Furama Resort Danang recently introduced six tantalizing new Vietnamese Set Menus featuring regional delights from across the country in a bid to woo more Japanese tourists. These set menus bring guest a chance to not only explore authentic traditional Vietnamese cuisine but also a unique style of Vietnamese dining culture.

The new Vietnamese set menus offer an array of appetizers, main courses and desserts to menus pleasing the finest of palates. Highlights include 'deep fried seafood spring rolls' served with sweet and sour seafood dips, 'grilled baby scallops with traditional tomatoes sauce', 'pan fried game fish fillet with a soya honey sauce', 'braised caramelized pork belly with with quail eggs', 'homemade pickled vegetables and dips' and 'chilled tender sweet lotus seeds soup in rock sugar served with sliced mango. The whole experienced is showcased with a signature grilled seafood plate accompanied with an array of ingredients used at the peak of their seasonal freshness.

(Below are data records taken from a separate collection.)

Relaxed structures: TaMo5

A uniaxial stress strained TaMo5 along [010]. Positive strain is tensile. Indices refer to the conventional cell of the ordered crystal (P2/m). On the cubic axes of the simpler crystal in which Ta and Mo aren't told apart, [010] is of the type <110>. The atoms and the rest of the lattice relaxed, so that the only stress is the imposed one.

TaMo5 (P2/m), -1.5% uniaxial strain along [010], relaxed in LDA (GPAW):
{"group": "P2/m", "cell": {"a": 2.728, "b": 4.35, "c": 7.704, "beta": 90.26}, "sites": [["Mo", "1f", 0, 0.5, 0.5], ["Mo", "2m", 0.3388, 0, 0.6633], ["Mo", "2n", 0.3354, 0.5, 0.1707], ["Ta", "1a", 0, 0, 0]]}

TaMo5 (P2/m), +1.5% uniaxial strain along [010], relaxed in LDA (GPAW):
{"group": "P2/m", "cell": {"a": 2.698, "b": 4.482, "c": 7.639, "beta": 90.17}, "sites": [["Mo", "1f", 0, 0.5, 0.5], ["Mo", "2m", 0.3397, 0, 0.3367], ["Mo", "2n", 0.3355, 0.5, 0.8299], ["Ta", "1a", 0, 0, 0]]}

TaMo5 (P2/m), +3% uniaxial strain along [010], relaxed in LDA (GPAW):
{"group": "P2/m", "cell": {"a": 2.684, "b": 4.548, "c": 7.611, "beta": 90.42}, "sites": [["Mo", "1f", 0, 0.5, 0.5], ["Mo", "2m", 0.34, 0, 0.3367], ["Mo", "2n", 0.3355, 0.5, 0.8301], ["Ta", "1a", 0, 0, 0]]}

TaMo5 (P2/m), +3% uniaxial strain along [010], other dimensions held, relaxed in LDA (GPAW):
{"group": "P2/m", "cell": {"a": 2.712, "b": 4.548, "c": 7.672, "beta": 90.08}, "sites": [["Mo", "1f", 0, 0.5, 0.5], ["Mo", "2m", 0.3402, 0, 0.6632], ["Mo", "2n", 0.3354, 0.5, 0.1701], ["Ta", "1a", 0, 0, 0]]}

Relaxed crystal structures

KSb4F13 (I-4), relaxed in r2SCAN:
{"group": "I-4", "cell": {"a": 9.552, "c": 6.37}, "sites": [["K", "2a", 0, 0, 0], ["Sb", "8g", 0.0241, 0.2979, 0.4971], ["F", "2c", 0, 0.5, 0.25], ["F", "8g", 0.0709, 0.85, 0.6633], ["F", "8g", 0.0845, 0.3675, 0.9032], ["F", "8g", 0.0958, 0.7701, 0.2713]]}

KSbF6 (R-3), relaxed in r2SCAN:
{"group": "R-3", "cell": {"a": 7.445, "c": 7.444}, "sites": [["K", "3b", 0, 0, 0.5], ["Sb", "3a", 0, 0, 0], ["F", "18f", 0.0632, 0.2289, 0.1513]]}

KSbF6 (R-3), relaxed in LDA:
{"group": "R-3", "cell": {"a": 7.216, "c": 7.185}, "sites": [["K", "3b", 0, 0, 0.5], ["Sb", "3a", 0, 0, 0], ["F", "18f", 0.0607, 0.2338, 0.1575]]}

Relaxed structures: In0.5625Ga0.4375As/In0.75Al0.0625Ga0.1875As on In0.625Al0.375As(001)

Each layer is strained to the substrate's lattice, and an alloy is one quasirandom cell.

Bulk In0.75Al0.0625Ga0.1875As, strained in its (001) plane (1 Al, 16 As, 3 Ga and 12 In atoms), relaxed in r2SCAN+rVV10:
32
Lattice="8.3835 0 0 0 8.3835 0 0 0 12.0627" pbc="T T T"
Al 4.247 4.21 0.782
In 8.329 4.211 0.784
In 4.247 8.364 0.776
In 8.32 8.36 0.78
As 2.196 4.206 2.142
As 2.092 8.376 2.233
As 6.192 4.193 2.343
As 6.282 0.001 2.429
In 2.11 2.121 3.74
In 2.109 6.267 3.738
Ga 6.271 6.273 3.746
Ga 6.271 2.113 3.754
As 4.298 2.096 5.215
As 8.276 2.106 5.19
As 4.288 6.288 5.187
As 8.284 6.277 5.162
In 4.249 4.209 6.758
In 8.325 4.209 6.755
In 4.245 8.366 6.764
In 8.323 8.365 6.759
As 2.097 4.191 8.236
As 2.103 0.001 8.263
As 6.287 4.29 8.386
As 6.274 8.284 8.411
In 2.123 2.112 9.823
In 6.268 2.109 9.834
In 2.12 6.271 9.822
Ga 6.273 6.27 9.838
As 8.282 6.285 11.247
As 8.38 2.094 11.336
As 4.303 6.189 11.338
As 4.205 2.197 11.429

A superlattice of the two layers (2 Al, 48 As, 16 Ga and 30 In atoms), relaxed in r2SCAN:
96
Lattice="8.3835 0 0 0 8.3835 0 0 0 35.6756" pbc="T T T"
Ga 4.256 4.21 0.728
In 8.333 4.202 0.698
In 8.321 8.372 0.716
In 4.247 8.379 0.767
As 2.188 4.272 2.091
As 6.208 4.187 2.245
As 2.08 8.295 2.244
As 6.298 0.012 2.398
Ga 2.111 6.229 3.597
In 2.107 2.146 3.652
Ga 6.274 2.153 3.683
Ga 6.276 6.237 3.653
As 0.01 6.18 4.978
As 4.183 6.195 4.998
As 4.292 2.188 5.126
As 8.282 2.197 5.104
Ga 4.221 4.232 6.501
Ga 8.354 4.229 6.495
In 4.222 8.343 6.521
In 8.346 8.341 6.519
As 2.094 4.198 7.812
As 6.289 4.299 7.921
As 2.102 0.007 8.021
As 6.273 8.277 8.129
In 2.115 2.166 9.486
In 6.275 2.155 9.492
In 2.113 6.229 9.48
Ga 6.276 6.227 9.481
As 8.279 6.265 10.902
As 0.006 2.097 11.027
As 4.3 6.167 10.969
As 4.192 2.212 11.093
Ga 4.23 4.23 12.508
In 8.354 4.225 12.525
In 4.224 8.342 12.473
In 8.343 8.331 12.529
As 2.202 4.303 13.925
As 6.188 4.196 14.02
As 2.12 8.262 14.029
As 6.253 8.38 14.126
In 2.142 2.124 15.415
Ga 6.239 2.131 15.422
Ga 2.146 6.246 15.44
Ga 6.246 6.252 15.427
As 8.372 6.257 16.722
As 8.274 2.115 16.785
As 4.303 2.194 16.934
As 4.214 6.186 16.87
In 8.314 8.363 18.299
Al 4.249 4.202 18.368
In 8.325 4.204 18.352
In 4.248 8.367 18.358
As 2.191 4.177 19.716
As 2.074 0.015 19.788
As 6.197 4.205 19.924
As 6.298 8.372 19.993
In 2.107 2.114 21.337
Ga 6.277 2.108 21.325
In 2.105 6.271 21.286
Ga 6.276 6.277 21.333
As 8.295 6.277 22.743
As 4.305 2.094 22.798
As 8.272 2.106 22.781
As 4.279 6.291 22.761
In 4.249 4.213 24.345
In 8.327 4.211 24.345
In 8.325 8.363 24.349
In 4.244 8.364 24.352
As 2.096 4.192 25.834
As 2.102 0.003 25.859
As 6.289 4.294 25.982
As 6.275 8.284 26.003
In 2.118 2.111 27.426
In 6.275 2.109 27.434
In 2.115 6.275 27.424
Ga 6.277 6.275 27.442
As 4.302 6.192 28.935
As 8.281 6.298 28.867
As 8.38 2.083 28.958
As 4.206 2.198 29.026
Al 4.245 4.213 30.439
In 4.241 8.366 30.44
In 8.327 4.213 30.458
In 8.313 8.36 30.498
As 2.202 4.222 31.807
As 2.112 8.368 31.935
As 6.181 4.193 32.008
As 6.244 0.007 32.134
In 2.138 2.141 33.406
In 2.14 6.255 33.45
Ga 6.24 6.257 33.43
Ga 6.239 2.135 33.456
As 8.294 2.103 34.821
As 8.27 6.281 34.808
As 4.277 2.192 34.967
As 4.307 6.204 34.954

Relaxed surfaces of KPdAsZr2Ir3Al2NiSb (R3m)

Miller indices refer to the conventional cell with roughly a = 4.3 Å, c = 41.9 Å. A slab's termination, or an adsorbate's site, needn't be the most stable one. Unless it was free, the lattice is the bulk crystal's, which may come from another functional.

A (0001) slab (4 Al, 2 As, 6 Ir, 2 K, 2 Ni, 2 Pd, 2 Sb and 4 Zr atoms), relaxed in r2SCAN with the first 12 atoms held:
24
Lattice="4.3327 0 0 0 7.5044 0 0 0 29.5191" pbc="T T F"
Ir 0 2.501 12.993
Ir 2.166 6.254 12.993
Al 2.166 1.251 13.683
Al 0 5.003 13.683
Ir 0 0 14.622
Ir 2.166 3.752 14.622
Al 0 2.501 15.526
Al 2.166 6.254 15.526
Ir 2.166 1.251 16.249
Ir 0 5.003 16.249
Zr 0 0 17.394
Zr 2.166 3.752 17.394
K 0 0.029 8.047
Pd 2.166 1.243 10.133
Pd 0 5.015 10.107
As 0 2.516 10.381
As 2.166 6.242 10.377
Zr 2.166 3.758 11.73
Zr 0 7.503 11.759
Ni 0 2.499 18.106
Ni 2.166 6.251 18.149
Sb 2.166 1.215 19.195
Sb 0 5.037 19.196
K 0 2.491 21.472

A (0001) slab (2 Al, 1 As, 3 Ir, 1 K, 1 Ni, 1 Pd, 1 Sb and 2 Zr atoms), relaxed in r2SCAN with the first 5 atoms held:
12
Lattice="4.3327 0 0 -2.1663 3.7522 0 0 0 26.9586" pbc="T T F"
Zr 0 0 11.751
Ir 0 2.501 12.993
Al 2.166 1.251 13.683
Ir 0 0 14.622
Al 0 2.501 15.526
K 0 0 7.902
Pd 2.166 1.251 10.094
As 0 2.501 10.381
Ir 2.166 1.251 16.266
Zr 0 0 17.402
Ni 0 2.501 18.146
Sb 2.166 1.251 19.155

Relaxed structures: Ge5Si2C

In Ge5Si2C, a fraction x of the Si atoms was replaced by Sn. Every composition used one cell of 16 atoms with 4 of these sites, and the atoms and the lattice relaxed.

Ge5Si2C (Cmm2), relaxed in r2SCAN (VASP):
{"group": "Cmm2", "cell": {"a": 7.492, "b": 7.566, "c": 5.324}, "sites": [["C", "2a", 0, 0, 0.5099], ["Ge", "2b", 0, 0.5, 0.5116], ["Ge", "4c", 0.25, 0.25, 0.9905], ["Ge", "4e", 0, 0.2283, 0.2752], ["Si", "4d", 0.2205, 0, 0.7236]]}

Ge5Si2C (Cmm2), relaxed in PBEsol (GPAW):
{"group": "Cmm2", "cell": {"a": 7.504, "b": 7.572, "c": 5.33}, "sites": [["C", "2a", 0, 0, 0.5074], ["Ge", "2b", 0, 0.5, 0.5146], ["Ge", "4c", 0.25, 0.25, 0.9902], ["Ge", "4e", 0, 0.228, 0.2768], ["Si", "4d", 0.218, 0, 0.722]]}

Ge10SnSi3C2 (Cm), relaxed in PBEsol (GPAW):
{"group": "Cm", "cell": {"a": 13.169, "b": 7.66, "c": 7.639, "beta": 124.93}, "sites": [["C", "2a", 0.2485, 0.5, 0.7367], ["C", "2a", 0.2528, 0, 0.2549], ["Ge", "2a", 0.2524, 0.5, 0.2669], ["Ge", "2a", 0.2549, 0, 0.7546], ["Ge", "4b", 0.0034, 0.2701, 0.2541], ["Ge", "4b", 0.1374, 0.2292, 0.1341], ["Ge", "4b", 0.1382, 0.2751, 0.6369], ["Ge", "4b", 0.4942, 0.2496, 0.7427], ["Si", "2a", 0.3571, 0, 0.139], ["Si", "2a", 0.3594, 0.5, 0.6416], ["Si", "2a", 0.3597, 0, 0.578], ["Sn", "2a", 0.3688, 0.5, 0.0927]]}

Ge5SnSiC (Cm), relaxed in r2SCAN (VASP):
{"group": "Cm", "cell": {"a": 7.758, "b": 7.76, "c": 5.469, "beta": 90.87}, "sites": [["C", "2a", 0.4862, 0.5, 0.5046], ["Ge", "2a", 0.014, 0.5, 0.5], ["Ge", "4b", 0.251, 0.2657, 0.9955], ["Ge", "4b", 0.4971, 0.2723, 0.7263], ["Si", "2a", 0.2791, 0.5, 0.2829], ["Sn", "2a", 0.2244, 0, 0.2689]]}

Ge5SnSiC (Cm), relaxed in PBEsol (GPAW):
{"group": "Cm", "cell": {"a": 7.755, "b": 7.747, "c": 5.469, "beta": 90.9}, "sites": [["C", "2a", 0.4882, 0.5, 0.5066], ["Ge", "2a", 0.0137, 0.5, 0.4978], ["Ge", "4b", 0.2503, 0.2673, 0.9958], ["Ge", "4b", 0.4965, 0.2731, 0.7249], ["Si", "2a", 0.2819, 0.5, 0.2863], ["Sn", "2a", 0.2228, 0, 0.2679]]}

Ge10Sn3SiC2 (Cm), relaxed in PBEsol (GPAW):
{"group": "Cm", "cell": {"a": 13.613, "b": 7.807, "c": 7.879, "beta": 124.99}, "sites": [["C", "2a", 0.2412, 0, 0.2402], ["C", "2a", 0.249, 0.5, 0.7366], ["Ge", "2a", 0.2406, 0, 0.7379], ["Ge", "2a", 0.2482, 0.5, 0.2641], ["Ge", "4b", 0.0012, 0.2343, 0.7525], ["Ge", "4b", 0.0122, 0.2497, 0.262], ["Ge", "4b", 0.1368, 0.2755, 0.6366], ["Ge", "4b", 0.1373, 0.223, 0.1349], ["Si", "2a", 0.3572, 0.5, 0.6393], ["Sn", "2a", 0.3622, 0, 0.1322], ["Sn", "2a", 0.3628, 0.5, 0.0902], ["Sn", "2a", 0.3635, 0, 0.5874]]}

Ge5Sn2C (Cmm2), relaxed in PBEsol (GPAW):
{"group": "Cmm2", "cell": {"a": 7.881, "b": 7.993, "c": 5.661}, "sites": [["C", "2a", 0, 0, 0.4839], ["Ge", "2b", 0, 0.5, 0.4793], ["Ge", "4c", 0.25, 0.25, 0.0218], ["Ge", "4d", 0.2221, 0, 0.2733], ["Sn", "4e", 0, 0.2278, 0.7233]]}

Relaxed surfaces of AuAs3Th4 (I4/mmm)

Miller indices refer to the conventional cell with roughly a = 6.0 Å, c = 12.1 Å. A slab's termination, or an adsorbate's site, needn't be the most stable one. Unless it was free, the lattice is the bulk crystal's, which may come from another functional.

A (001) slab (9 As, 3 Au and 12 Th atoms), relaxed in r2SCAN+rVV10 with the first 8 atoms held:
24
Lattice="6.022 0 0 0 6.022 0 0 0 30.6806" pbc="T T F"
As 0 0 13.823
Th 3.011 0 13.823
Th 0 3.011 13.823
Au 3.011 3.011 13.823
Th 0 0 16.8
As 3.011 0 16.829
As 0 3.011 16.829
Th 3.011 3.011 16.858
As 3.011 3.011 7.7
Au 0 0 7.87
Th 3.011 0 7.937
Th 0 3.011 7.937
Th 0 0 10.84
As 3.011 0 10.829
As 0 3.011 10.829
Th 3.011 3.011 10.786
Au 0 0 19.836
Th 3.011 0 19.842
Th 0 3.011 19.842
As 3.011 3.011 19.808
Th 0 0 22.727
Th 3.011 3.011 22.679
As 3.011 0 22.987
As 0 3.011 22.987

Relaxed surfaces of PbZnLi2O4 (Pmn21)

Miller indices refer to the conventional cell with roughly a = 6.6 Å, b = 5.5 Å, c = 5.2 Å. A slab's termination, or an adsorbate's site, needn't be the most stable one. Unless it was free, the lattice is the bulk crystal's, which may come from another functional.

A (010) slab (8 Li, 16 O, 4 Pb and 4 Zn atoms), relaxed in r2SCAN+rVV10:
32
Lattice="5.1889 0 0 0 6.6202 0 0 0 23.874" pbc="T T F"
O 3.273 1.597 7.255
O 3.273 5.023 7.255
Li 5.13 1.624 7.407
Li 5.13 4.996 7.407
O 0.63 0 8.146
Zn 2.599 0 8.08
O 0.504 3.31 8.211
Pb 2.615 3.31 8.16
O 3.102 0 10.039
Pb 5.187 0 10.142
O 3.228 3.31 10.161
Zn 5.183 3.31 10.17
O 0.685 1.723 11.049
Li 2.618 1.653 11.002
O 0.685 4.898 11.049
Li 2.618 4.967 11.002
O 3.28 1.587 12.825
O 3.28 5.033 12.825
Li 0.024 1.657 12.872
Li 0.024 4.963 12.872
O 0.634 0 13.713
Zn 2.589 0 13.704
Pb 2.592 3.31 13.732
O 0.507 3.31 13.835
Pb 0.02 0 15.714
O 3.099 0 15.663
O 3.225 3.31 15.728
Zn 0.004 3.31 15.794
Li 2.535 1.686 16.467
Li 2.535 4.934 16.467
O 0.679 1.713 16.619
O 0.679 4.907 16.619

A (010) slab (12 Li, 24 O, 6 Pb and 6 Zn atoms), relaxed in r2SCAN+rVV10 with the first 24 atoms held:
48
Lattice="5.1889 0 0 0 6.6202 0 0 0 29.4789" pbc="T T F"
Li 2.604 1.653 11.001
Li 2.604 4.967 11.001
O 0.669 1.709 11.059
O 0.669 4.911 11.059
O 3.264 1.601 12.815
O 3.264 5.019 12.815
Li 0.01 1.657 12.873
Li 0.01 4.963 12.873
O 0.628 0 13.73
Zn 2.588 0 13.683
Pb 2.591 3.31 13.769
O 0.499 3.31 13.861
O 3.093 0 15.617
Pb 5.186 0 15.71
O 3.222 3.31 15.749
Zn 5.183 3.31 15.796
Li 2.604 1.653 16.606
Li 2.604 4.967 16.606
O 0.669 1.709 16.664
O 0.669 4.911 16.664
O 3.264 1.601 18.42
O 3.264 5.019 18.42
Li 0.01 1.657 18.478
Li 0.01 4.963 18.478
O 3.262 1.597 7.251
O 3.262 5.023 7.251
Li 5.118 1.627 7.406
Li 5.118 4.993 7.406
O 0.617 0 8.139
Zn 2.585 0 8.073
O 0.494 3.31 8.221
Pb 2.606 3.31 8.161
O 3.084 0 10.033
Pb 5.168 0 10.132
O 3.22 3.31 10.159
Zn 5.177 3.31 10.184
O 0.625 0 19.319
Zn 2.582 0 19.295
Pb 2.573 3.31 19.347
O 0.489 3.31 19.446
Pb 0.011 0 21.318
O 3.089 0 21.258
O 3.211 3.31 21.34
Zn 5.18 3.31 21.406
Li 2.524 1.683 22.073
Li 2.524 4.937 22.073
O 0.667 1.713 22.228
O 0.667 4.908 22.228
Relaxed point defects in SnCa3Te4 (Pm-3m)

Each is one defect in a periodic cell, named by the atoms that it adds and removes. Nearby atoms may have rearranged, and its site needn't be the most stable one. Unless it was free, the lattice is the bulk crystal's, which may come from another functional.

One Ca vacancy (Ca23Sn8Te32), relaxed in r2SCAN:
63
Lattice="12.7625 0 0 0 12.7625 0 12.7625 12.7625 12.7625" pbc="T T T"
Te 3.194 0.014 0.014
Te 9.568 0.014 0.014
Te 3.194 6.406 0.013
Te 9.568 6.406 0.013
Ca 3.18 9.594 0.04
Te 6.381 9.624 0.012
Ca 9.582 9.594 0.04
Te 12.762 9.637 0.011
Ca 3.15 3.214 0.086
Ca 9.612 3.214 0.086
Te 3.264 3.216 3.216
Ca 6.381 3.209 3.209
Te 9.498 3.216 3.216
Te 6.381 6.417 3.235
Ca 9.611 6.351 3.211
Te 12.762 6.431 3.204
Ca 15.914 6.351 3.211
Ca 6.381 9.591 3.215
Te 9.554 9.597 3.215
Ca 12.762 9.597 3.227
Te 15.971 9.597 3.215
Te 6.381 12.757 3.233
Ca 9.612 12.848 3.214
Te 12.762 12.759 3.213
Ca 15.913 12.848 3.214
Sn 12.762 6.125 6.125
Sn 12.762 12.657 6.121
Sn 6.381 6.203 6.203
Sn 6.381 12.617 6.197
Te 9.568 6.403 6.403
Te 15.957 6.403 6.403
Ca 9.586 9.592 6.394
Te 12.762 9.635 6.416
Ca 15.939 9.592 6.394
Te 19.144 9.623 6.405
Te 9.568 12.776 6.406
Te 15.957 12.776 6.406
Ca 9.611 15.974 6.351
Te 12.762 15.967 6.431
Ca 15.914 15.974 6.351
Te 19.144 15.997 6.417
Ca 12.762 9.596 9.596
Te 15.96 9.597 9.597
Ca 19.144 9.595 9.595
Te 22.328 9.597 9.597
Te 12.762 12.774 9.637
Ca 15.943 12.803 9.594
Te 19.144 12.775 9.624
Ca 22.345 12.803 9.594
Ca 12.762 15.989 9.597
Te 15.971 15.978 9.597
Ca 19.144 15.978 9.591
Te 22.317 15.978 9.597
Te 12.762 19.178 9.635
Ca 15.939 19.156 9.592
Te 19.144 19.168 9.623
Ca 22.348 19.156 9.592
Sn 12.762 12.633 12.633
Sn 19.144 12.612 12.612
Sn 19.144 18.959 12.617
Sn 12.762 18.884 12.657
Te 12.762 15.975 12.759
Te 19.144 15.995 12.757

These dishes were the creation of Chef Doan Van Tuan, our young and creative Vietnamese Executive Chef with a galore of experience in Vietnamese regional cuisines. When creating these new set menus, he looks for contrast. "A regional menu that balances sweet and salty, smooth and crunchy, hot and cold together with fresh, vibrant colors is our aim," Chef Tuan explains. "Vietnamese tea drinking culture is also praised in the menus. Unlike Japanese tea ceremony, Vietnamese tea presents the liberal character of people's soul and is sure to leave the hosts  with an unforgettable dining experience," he added.

Guests are invited to taste the newly launched menus in the relaxed and tasteful atmosphere of the Café Indochine Restaurant, open daily from 6.30 am – 11.00 pm. Cafe Indochine is the Furama's signature restaurant, an Asian-style brassiere recalling the nostalgia of the French colonial period with its rattan furniture, ceiling fans, French windows as well as a display of old photographs and memorabilia.